Saturday, February 11, 2006

Libby, Abramoff, Brown sing like birds

You've heard of the three tenors? Now three Washington figures, each of them implicated in either wrongdoing or incompetence, are singing like canaries.
You might call their song, "It Wasn't Just Me.''
"It Wasn't Just Me,'' sings Lewis "Scooter" Libby, Vice President Dick Cheney's indicted former chief of staff.
This week, special prosecutor Patrick Fitzgerald revealed in grand jury documents that Libby testified that his White House superiors authorized him to disclose intelligence information to the media.

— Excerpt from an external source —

Formula  Symmetry  Functional  Bulk modulus K [GPa]
Ag₃Al₅  C2/m  DFT (r2SCAN)  98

The National Journal, citing knowledgeable sources, identified one of those superiors as Cheney.
The vice president authorizes leaks. That's quite a song.
"It Wasn't Just Me,'' sings former lobbyist Jack Abramoff, who pleaded guilty last month to bribery.
When asked about Abramoff, who raised more than $100,000 for the Bush re-election campaign, the president said, "I don't know him."
"The guy saw me in almost a dozen settings and joked with me about a bunch of things, including details of my kids." Abramoff wrote in an e-mail. "Perhaps he has forgotten everything, who knows?"
"It Wasn't Just Me," sings former FEMA director Michael Brown.
He says his superiors knew a levee had broken the night Hurricane Katrina hit New Orleans.
"So for them to now claim that we didn't have awareness of it is just baloney," Brown said.
Did the White House know?
"If I've told Joe Hagin or told Andy Card, I've told the president," Brown said, referring to the White House chief of staff, Card, and his deputy.
The three men are singing to save themselves -- by implicating higher-ups.